Asked if Sharon had decided to leave Likud, Asaf Shariv said: “Yes. He will announce it some time today.”

The confirmation comes as Sharon sets the wheels in motion for an early election this morning, by asking the president to dissolve parliament. The election is expected to be held in March, seven months early.

Sharon’s decision to leave right-wing Likud came after the moderate Labour Party voted to pull out of his coalition government.

Likud activists said last night that Sharon would leave the party he helped set up in 1973 because of Likud opposition to his pull-out from Gaza and part of the West Bank, completed in September.

Today Sharon will ask Israel’s president to dissolve parliament, the first step towards calling an election in March, Army Radio reported.

Advancing Israel’s election from the original November 2006 date would probably sideline Middle East peace moves and counter whatever momentum was gained from Israel’s withdrawal from Gaza and part of the West Bank, completed in September.

Sharon is expected to take several prominent Likud Cabinet ministers with him into his new party, along with some from Labour – possibly including the ousted chairman, elder statesman Shimon Peres.

Sharon’s Gaza withdrawal, a dramatic about-face after decades of settlement building and expansion in the West Bank and Gaza, fractured his party. Rebels in the Likud faction in parliament withheld support from his initiatives, even preventing him from adding two supporters to his Cabinet – demonstrating that Sharon’s government could not function.
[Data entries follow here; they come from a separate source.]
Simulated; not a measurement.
{"fragment": "Al(CH3)F2", "formula": "AlCH3F2", "face": "NiAl(110)", "about": "Part of a network of reactions for the thermal atomic layer deposition of NiAl on itself. The slab was cut from the crystal at rev-vdW-DF2's lattice (a = 2.881 Å), and is 6.2 Å thick, with its lowest 50% of atoms held and Al and Ni outermost. In rev-vdW-DF2 it had the lowest surface energy of 8 endings of 5 low-index faces that aren't polar, each in its smallest cell, at chemical potentials midway between those of the film's equilibria with its two neighbouring solids. In rev-vdW-DF2's tests of this slab with Cl, CO and an adatom, a finer k-mesh than the energies' moved an energy of adsorption by up to 0.02 eV (1.2%), a wider cell (where the site was the same) by 0.01 eV (1.1%), and more held layers by 0.04 eV (2.9%), where the percentages are of those energies' mean size.", "method": "Plane-wave PAW DFT. rev-vdW-DF2 made the structures and vibrations, from starts that learned potentials proposed, and r²SCAN+rVV10, optB88-vdW and RPBE are single points on those structures. optB88-vdW is close kin to rev-vdW-DF2, so their agreement shows little, and RPBE has no dispersion, so it binds large fragments too weakly. A star marks what is adsorbed. Each fragment is alone in its cell on a clean face, where a film that grows is crowded and rough. Energies are electronic, with no zero-point energy unless they say so. The slab is Al32Ni32, with its lowest 32 atoms held, in a cell of 0.94 nm² by 25 Å, with a dipole correction. Its k-mesh is 2×2 shifted for structures and 3×3 for energies, which are extrapolated from a Gaussian smearing of 0.2 eV. Each energy had a search for lower electronic states. rev-vdW-DF2's also tested for a magnet, and the other methods have spin only where it found one. Free molecules and solids were relaxed in rev-vdW-DF2 too, in cells and meshes of their own, and each method has one cutoff for them and the slab. Atoms count as bonded within 1.22 times the sum of their covalent radii plus 0.1 Å, and hollows of different stacking aren't told apart.", "search": "The learned potential PET-MAD relaxed 112 starts, which were made by docking it at random sites. It then tried 64 changes to the lowest. Another learned potential relaxed 144 more starts. DFT relaxed 2 of the proposed structures.", "known_errors": ["Against 9 binding energies of H, O and small molecules on Ru, Rh and Ir, derived from measurements, the mean absolute error was 0.33 eV (29% of the mean size) in rev-vdW-DF2, 0.49 (43%) in r²SCAN+rVV10, 0.33 (29%) in optB88-vdW and 0.29 (25%) in RPBE. In rev-vdW-DF2, all of them were too strong. RPBE's error is mostly that of NH₃ and two alkanes, which it binds too weakly or not at all. In rev-vdW-DF2, 7 differences between them of over 0.2 eV (0.61 on average) were 25% off, and 100% had the right sign. So rev-vdW-DF2 missed our pass mark (0.2 eV and 25%, with differences under 50% off and 85% right in sign). Trends between faces are barely tested. No measured case had a halogen, a precursor or a large ligand, or was on Mo or a compound.", "In all 26 whole reactions that were checked against tabulated enthalpies (of metal halides, carbonyls and RuO₄), all four methods put the way from the gaseous precursor to the film too far uphill, by a mean 1.6 to 1.9 eV a molecule (47% to 57% of the mean size). Their spread doesn't show this error, and how it's shared among the steps is unknown.", "A random 75 early fragments were searched again, about three times as hard and from another seed. In rev-vdW-DF2 that found a state over 0.1 eV lower (3% of a mean formation energy) in 6 of them, by at most 0.8 eV. The larger ones among them had had about 50 to 65 starts on PET-MAD, where later ones have 112."], "first_starts_that_became_something_else_on_PET-MAD": {"Al(CH3)F* + F*": 1, "AlF2* + CH3*": 1}, "adsorption_energy_eV": {"reaction": "Al(CH3)F2(g) → Al(CH3)F2*", "rev-vdW-DF2": -1.74, "r²SCAN+rVV10": -2.04, "optB88-vdW": -1.8, "RPBE": -0.99, "range": "1.05 eV, 64% of their mean size (0.30 eV without RPBE)", "signs": "agree"}, "formation_energy_eV": {"reaction": "Al(solid) + CH4(g) + 2 HF(g) → Al(CH3)F2* + 1.5 H2(g)", "rev-vdW-DF2": -3.79, "r²SCAN+rVV10": -4.07, "optB88-vdW": -4.15, "RPBE": -2.87, "range": "1.28 eV, 34% of their mean size (0.36 eV without RPBE)", "signs": "agree"}, "desorption": {"about": "Whole, by detailed balance with an ideal gas, assuming that every collision sticks with no barrier, on 15 sites a nm². It may react sooner. The adsorbate's atoms vibrate harmonically on a rigid slab, with imaginary modes and those under 50 cm⁻¹ raised to that, which understates the entropy of what is loosely bound.", "°C": [200, 300, 400], "rev-vdW-DF2_zero_point_change_on_adsorbing_eV": 0.02, "free_energy_of_adsorption_at_10_Pa_eV": {"rev-vdW-DF2": [-0.4, -0.13, 0.14], "r²SCAN+rVV10": [-0.71, -0.44, -0.17], "optB88-vdW": [-0.46, -0.2, 0.07], "RPBE": [0.35, 0.62, 0.88]}, "log10_rate_constant_per_s": {"rev-vdW-DF2": [-0.3, 2.8, 4.9], "r²SCAN+rVV10": [-3.6, 0.1, 2.6], "optB88-vdW": [-1.0, 2.2, 4.4], "RPBE": [7.7, 9.3, 10.5], "range": [11.3, 9.2, 7.9], "range_without_RPBE": [3.3, 2.7, 2.3]}}, "in_rev-vdW-DF2": {"bonded": "Al to 2 Al and 1 Ni; F to 1 Al (×2)", "bonds_to_the_slab_Å": {"Al1–Ni(s)": [2.37], "Al1–Al(s)": [2.89, 2.89], "F6–Al(s)": [1.9], "F7–Al(s)": [1.9]}, "own_bonds_Å": {"Al1–C2": 1.94, "C2–H3": 1.1, "C2–H4": 1.1, "C2–H5": 1.1, "Al1–F6": 1.83, "Al1–F7": 1.83}, "bader_charge_e": -0.35, "bader_charges_e": {"Al1": 2.25, "C2": -0.73, "H3": 0.01, "H4": 0.01, "H5": 0.01, "F6": -0.95, "F7": -0.95}, "work_function_eV": {"clean": 4.89, "with_it": 4.83}, "d_band_centre_of_the_bonded_atoms_when_clean_eV": -1.53, "largest_move_of_a_slab_atom_Å": 0.15, "wavenumbers_cm-1": "67 79 89 116 128 163 218 235 297 357 462 475 653 663 669 1182 1397 1401 2937 3012 3015", "poses_and_their_eV_above_it_on_the_structures_mesh": [["Al to 2 Al and 1 Ni; F to 1 Al (×2)", 0.0], ["Al to 2 Al and 1 Ni; F to 1 Al (×2)", 0.11]], "structure_Å": "Al1 0.00 0.00 2.09; C2 -0.82 0.58 3.76; H3 -0.87 1.68 3.81; H4 -1.85 0.20 3.85; H5 -0.25 0.22 4.63; F6 0.27 -1.81 2.02; F7 1.80 0.35 2.02; Al(s) 2.11 0.33 0.14; Al(s) 0.40 -2.10 0.14; Ni(s) -0.47 0.33 -0.21"}, "run_times": ["a search for a fragment's poses with the learned potential PET-MAD (71 atoms): 353 s on 16 vCPUs (AMD EPYC).", "relaxations with a learned potential, and not DFT (71 atoms): 24 s on one shared H100.", "rev-vdW-DF2 relaxation of a slab, 3 runs (64 to 71 atoms): 23 to 81 s each on 16 vCPUs (AMD EPYC).", "rev-vdW-DF2 single point on a slab, with a search for lower electronic states, 3 runs (64 to 71 atoms): 12 to 167 s each on 16 vCPUs (AMD EPYC).", "r²SCAN+rVV10 single point on a slab, with a search for lower electronic states, 2 runs (64 to 71 atoms): 68 to 93 s each on 16 vCPUs (AMD EPYC).", "optB88-vdW single point on a slab, with a search for lower electronic states, 2 runs (64 to 71 atoms): 25 to 46 s each on 16 vCPUs (AMD EPYC).", "RPBE single point on a slab, with a search for lower electronic states, 2 runs (64 to 71 atoms): 17 to 41 s each on 16 vCPUs (AMD EPYC).", "rev-vdW-DF2 force constants of an adsorbate by finite differences in the DFT code, 2 runs (71 atoms): 207 to 273 s each on 16 vCPUs (AMD EPYC)."]}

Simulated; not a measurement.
{"formula": "Be4Te3Se", "space_group": "P-4m2", "property": "point defect", "of": {"defect": "Be vacancy", "site": ["Be", "2g", 0, 0.5, 0.6103]}, "method": {"name": "HSE06 supercell at one k-point, with the atoms held where r²SCAN left them after a search in PBEsol, and corrected for its size", "program": "VASP 6.6.1, with our DFT code for the band gap and the permittivities, and pydefect 0.10.1 for the correction", "known_error": "This sort of defect wasn't checked systematically, but donors' levels deeper than 0.1 eV were 0.3 eV from measured ones on average, and anion vacancies' 0.5 eV; it binds localised holes less deeply than our study in r²SCAN, by up to 2 eV in the widest gaps."}, "notes": ["At a charge of 0 or above, the vacancy's holes can bond the anions around it in many ways. So further starting structures brought those anions together, or moved one towards the empty site. The most promising new structures, if any, were also relaxed in r²SCAN, and count where it finds them clearly lower. A still lower one isn't ruled out.", "The remaining notes are on the crystal's structure and ground state.", "The gap in r²SCAN is typically 20 to 30% too narrow, by our tests.", "With spin–orbit coupling a gap in r²SCAN is usually too narrow, so it needn't be nearer the real one than the gap without."], "caution": "Some of these results are doubtful; see the notes after them.", "values": {"host_band_gap_eV": 2.63, "stable_charges": [0, -1, -2], "further_charges_may_be_stable": true, "transition_levels": [{"charges": "0/-1", "above_valence_band_eV": null, "below_conduction_band_eV": null}, {"charges": "-1/-2", "above_valence_band_eV": 0.79, "below_conduction_band_eV": 1.84}]}, "structure": {"cell": {"a": 3.92, "c": 11.049}, "sites": [["Be", "2g", 0, 0.5, 0.13], ["Be", "2g", 0, 0.5, 0.6103], ["Te", "1a", 0, 0, 0], ["Te", "2f", 0.5, 0.5, 0.2595], ["Se", "1d", 0, 0, 0.5]], "relaxed_in": "r²SCAN", "starting_structure": "a calculated one, made by putting other elements into a structure from the Materials Project or the Crystallography Open Database and relaxing it with the learned potential PET-OMat"}, "ground_state": {"method": "r²SCAN", "program": "our DFT code", "energy_above_hull_meV_per_atom": 28, "magnetic_order": "none"}, "notes_on_the_results": {"notes": ["Charges from +4 to −2 were calculated, in a supercell of 64 atoms whose images lie 11.1 Å apart. There, at one mean-value k-point, away from Γ, VASP relaxed 25 defect structures with PBEsol, and then, with r²SCAN, the best at each charge that the defect held. A relaxation stops, often at its first step in the second functional, once it is predicted to gain under 4 meV more in the first or 8 meV in the second, and that gain is counted. One that runs out of steps may have up to 50 meV left. The size correction (after Kumagai and Oba) uses a static permittivity of 8.1 to 8.2 by axis. Of two sites it is on the one that is lowest at a charge of −2, by 0.12 eV in PBEsol. Its other charges were started only there, and on another site its levels may differ.", "VASP then ran HSE06 on three of the defect's structures and on the perfect cell, with the atoms held. Those are the states that were stable in r²SCAN or might become so, and the hybrid hasn't tested any other charge. The valence-band top is the perfect cell's highest level, moved by r²SCAN's step from its k-point to the true top, and the gap of 2.6 eV is HSE06's by our DFT code. These values leave out spin–orbit coupling, which narrows the ground state's gap by 0.28 eV.", "As the Fermi level rises through the gap, the defect's charge goes from 0 to −1, then −2. (0/−1) isn't settled: at a charge of 0, a further hole may well be held like the one before it, but this method can't show by how much. (−1/−2) lies 0.79 eV above the valence-band top and 1.84 eV below the conduction-band bottom. It isn't known whether the defect can turn positive.", "Counting from the valence-band top, the study from r²SCAN's energies, in the same gap, has (0/−1) not settled; (−1/−2) at 1.00 eV. That study's energy at a charge of −1 isn't plain r²SCAN's, whose self-interaction tends to spread a carrier. The trapped hole's energy is taken from its orbital, as calculated in the same structure without that carrier.", "At a charge of −2, its 2 nearest Se (at first 2.31 Å away) move about 0.1 Å outwards, and its 2 nearest Te (at first 2.43 Å away) move about 0.1 Å inwards. At a charge of −1, with one unpaired electron and 62% of the atoms' spin on two Te, its 2 nearest Se (at first 2.31 Å away) move about 0.1 Å outwards, and its 2 nearest Te (at first 2.43 Å away) move about 0.1 Å inwards.", "With self-interaction taken out, the study in r²SCAN traps a hole 1.00 eV from the valence-band top, at a charge of −1. Methods can differ by half an eV or more on such a carrier, even on one structure.", "HSE06 often makes so wide a gap too narrow, by a few tenths of an eV or, in the widest, by over 2 eV, so levels may lie further from one edge or both than is given, and one just inside the true gap may be missed."]}, "run_times": {"this_property": ["Our DFT code, r²SCAN single point (8 atoms, 50 k-points): 6 s on 4 vCPUs (AMD EPYC).", "Our DFT code, HSE06 single point with band energies (8 atoms, 50 k-points, bands at 3 k-points): 40 s on 16 vCPUs (AMD EPYC).", "Our DFT code, r²SCAN single point with band energies (8 atoms, 128 k-points, bands at 4 k-points): 10 s on 4 vCPUs (AMD EPYC).", "Our DFT code, r²SCAN DFPT Γ-point phonons, permittivity and Born charges with their ground state (8 atoms, 100 k-points, further k-points of its own for the field's response): 30 s on 16 vCPUs (AMD EPYC).", "pydefect, finite-size charge corrections, 28 runs: 2 to 4 s each on 4 vCPUs, summing to 80 s.", "Its runs, timed or not, include those on the perfect crystal, and the semilocal search for the defect's structures."]}}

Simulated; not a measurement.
{"material": "amorphous Al₈₅Sc₁₅ oxynitride with 50% N", "nominal_atomic_percent": {"Al": 38.64, "N": 27.27, "O": 27.27, "Sc": 6.82}, "how_its_cells_were_made": "The learned potential PET-MAD-S 1.6 cooled 6 melts of about 99 atoms (starting temperature 3500 to 3900 K) at 76 to 87 K/ps, with its pressure corrected to DFT's, to 45% of their starting temperature, and then to 300 K in a few ps. VASP, in r²SCAN+rVV10 without spin, then relaxed each glass's atoms and volume at 0 K. Springs kept the hot anions from pairing. So fast a quench leaves more disorder than a real glass has, and the composition may really crystallise or unmix.", "cell": "Number 5 of 6. One cell's values scatter about the glass's.", "atoms_in_the_cell": {"Al": 38, "N": 27, "O": 27, "Sc": 7}, "structure": {"method": "A learned potential's quench, last relaxed in r²SCAN+rVV10 by our DFT code.", "cubic_cell_side_angstrom": 10.466, "positions_angstrom": {"Al": [[8.59, 8.96, 6.81], [1.15, 7.15, 3.73], [9.33, 2.21, 4.46], [3.0, 9.45, 4.48], [2.49, 0.66, 8.37], [4.3, 0.98, 3.29], [4.81, 5.3, 8.39], [10.1, 6.64, 1.29], [2.3, 5.05, 1.25], [6.78, 6.95, 6.33], [0.66, 4.63, 5.43], [3.24, 3.85, 3.93], [0.17, 4.6, 9.35], [3.39, 3.22, 9.89], [5.18, 2.15, 7.74], [1.11, 8.72, 7.15], [4.07, 6.94, 2.78], [0.69, 0.61, 5.96], [9.69, 6.14, 6.79], [1.63, 9.29, 0.21], [9.04, 8.36, 3.54], [0.83, 10.35, 2.96], [7.22, 7.83, 1.65], [0.46, 4.08, 2.7], [9.12, 10.1, 0.87], [6.51, 8.27, 9.23], [7.49, 1.32, 6.08], [6.34, 0.73, 0.14], [7.28, 0.73, 2.52], [6.18, 3.41, 9.91], [9.79, 7.71, 9.4], [6.26, 2.93, 4.47], [4.84, 9.32, 1.32], [6.82, 4.44, 6.99], [7.71, 5.53, 10.07], [3.29, 7.92, 8.54], [10.11, 2.66, 7.63], [8.75, 2.75, 0.45]], "N": [[0.93, 5.85, 2.31], [4.67, 2.76, 3.62], [9.95, 3.89, 4.23], [1.77, 4.13, 10.15], [6.32, 2.78, 6.35], [6.59, 4.82, 8.8], [1.99, 9.36, 8.79], [8.0, 9.45, 2.46], [1.26, 1.77, 7.34], [7.11, 10.14, 6.58], [7.6, 1.61, 4.13], [0.19, 4.51, 7.35], [5.47, 0.54, 1.91], [8.03, 1.15, 0.87], [2.18, 3.45, 2.42], [9.51, 5.9, 10.05], [0.31, 8.72, 3.5], [0.48, 0.14, 1.12], [8.03, 5.55, 6.17], [10.07, 7.67, 7.62], [5.55, 7.98, 2.45], [2.45, 4.44, 5.47], [4.09, 3.59, 8.24], [6.2, 1.79, 9.19], [4.67, 10.22, 4.66], [2.91, 7.64, 4.03], [8.62, 6.82, 2.44]], "O": [[7.41, 7.78, 7.78], [5.39, 5.65, 6.71], [2.56, 7.53, 6.92], [0.14, 6.32, 5.13], [1.95, 9.84, 5.87], [4.04, 0.81, 7.49], [0.18, 1.04, 4.26], [6.87, 7.02, 0.06], [7.45, 4.0, 0.63], [6.9, 4.36, 3.6], [10.07, 9.95, 6.7], [0.53, 7.87, 0.28], [9.12, 2.07, 6.3], [10.08, 3.11, 1.5], [9.6, 3.0, 9.32], [3.2, 8.97, 0.9], [4.95, 8.48, 8.34], [4.33, 5.4, 3.81], [6.05, 9.45, 10.44], [4.75, 3.54, 0.5], [2.58, 0.26, 3.21], [3.61, 6.3, 9.08], [2.72, 1.56, 9.94], [3.84, 5.82, 1.44], [8.7, 8.98, 10.01], [8.14, 8.07, 5.11], [5.46, 7.83, 5.54]], "Sc": [[5.31, 4.39, 2.26], [8.47, 5.44, 4.08], [2.28, 3.65, 7.33], [3.7, 6.45, 5.6], [6.26, 9.07, 4.15], [5.14, 9.72, 6.7], [1.37, 2.12, 0.94]]}}, "density": {"method": "The volume that VASP's r²SCAN+rVV10 gave after the learned potential's quench.", "known_error": "It was 4% from the measured density (root mean square) in 45 oxide glasses and dense films.", "g_per_cm3": 3.11}, "thermal_conductivity": {"method": "Calculated by the harmonic theory of Allen and Feldman, in r²SCAN+rVV10 without spin, by our plane-wave PAW DFT code. That relaxed the cell's atoms again at its volume, to 0.003 eV/Å, and found its force constants by perturbation theory, at 500 eV and Γ. They were interpolated to 4×4×4 wavevectors, with the long-ranged forces of the Born charges. A mode's diffusivity sums its couplings to the others by the heat flux, and we gave that sum's delta function a Gaussian's standard deviation of 1.6 meV, which is four spacings of the lower half of the modes. The modes have Bose–Einstein statistics, and the structure is frozen at every temperature. Anharmonicity, the long free paths of sound waves, any electrons' heat and a film's interfaces are left out.", "known_error": "It usually reads low, and it failed its check on films. For about 55 bulk oxide glasses at room temperature, it gave a median 0.8 of the measured value, and 0.65 to 1.1 for eight in ten. About a quarter of those were measured as diffusivities, which we multiplied by our own heat capacities. For 19 oxide and nitride films the median was 0.8 too, but that range was 0.5 to 1.6, and it predicted the changes between one laboratory's films no better than assuming none. In–Zn and In–Ga–Zn oxides read 0.45 to 0.75, and no oxide of Hf or Zr could be checked. Other temperatures are nearly unchecked, and the cold values can be much lower still, as Si₃N₄'s was at 100 K.", "cautions": ["Some of these results are doubtful; see the notes after them."], "at_300_k_w_per_m_k": 1.37, "along_x_y_and_z_at_300_k_w_per_m_k": [1.47, 1.35, 1.3], "by_temperature_w_per_m_k": {"100 K": 0.538, "150 K": 0.844, "200 K": 1.08, "250 K": 1.25, "300 K": 1.37, "400 K": 1.54, "500 K": 1.63, "600 K": 1.68}, "notes_on_the_results": {"cautions": ["In this cell, halving or doubling the Gaussian changes the value at 100 K by 13%."]}}, "dielectric_response": {"method": "Perturbation theory in r²SCAN+rVV10 by our DFT code, on a shifted 2×2×2 mesh, with the ions' part from the harmonic modes at Γ. One soft mode can dominate that part in a cell.", "known_error": "These weren't themselves checked against measurements. In 356 oxide cells both constants were a median 2% above those of a method in VASP, whose static constant erred by about 25% against measured oxides. That one was 1.6 to 1.8 times too high for five of nine films with much La or Zr, and only 0.4 to 0.6 of the four highest measured constants, those of Nb₂O₅, SrTa₂O₆, LaLuO₃ and a bismuth borate.", "electronic_dielectric_constant": 3.8, "static_dielectric_constant": 9.91, "mean_born_charges_e": {"Al": 2.63, "N": -2.44, "O": -2.13, "Sc": 3.35}}, "run_times": ["r²SCAN+rVV10 relaxation, perturbation theory with a field and Allen–Feldman sums in our DFT code (99 atoms): 326 s on 16 vCPUs (AMD EPYC)."]}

Sharon’s departure will leave Likud as a bastion of hardliners who oppose compromise with the Palestinians.

“I regret Sharon’s decision to leave and would have preferred that he continue his struggle within Likud,” said Likud MP Ehud Yatom, one of the leaders of the internal rebellion against Sharon.

At least five Likud Cabinet ministers have said they will compete for Likud leadership after Sharon’s exit.

Polls in weekend Israeli newspapers showed that Sharon at the head of a new party would scramble the electoral picture completely, with Likud as the main loser, and Labour under its new leader, Amir Peretz, increasing its strength.

The Labour decision to leave Sharon’s government came at a party convention by a show of hands, following Peretz’s wishes. With Labour out and Sharon’s coalition crumbling, attention turned to setting an election date.

Meanwhile, Palestinians are concentrating on their own parliamentary election, set for January 25, with the violent Islamic Hamas running candidates for the first time and posing a significant challenge to the ruling Fatah Party of Palestinian leader Mahmoud Abbas.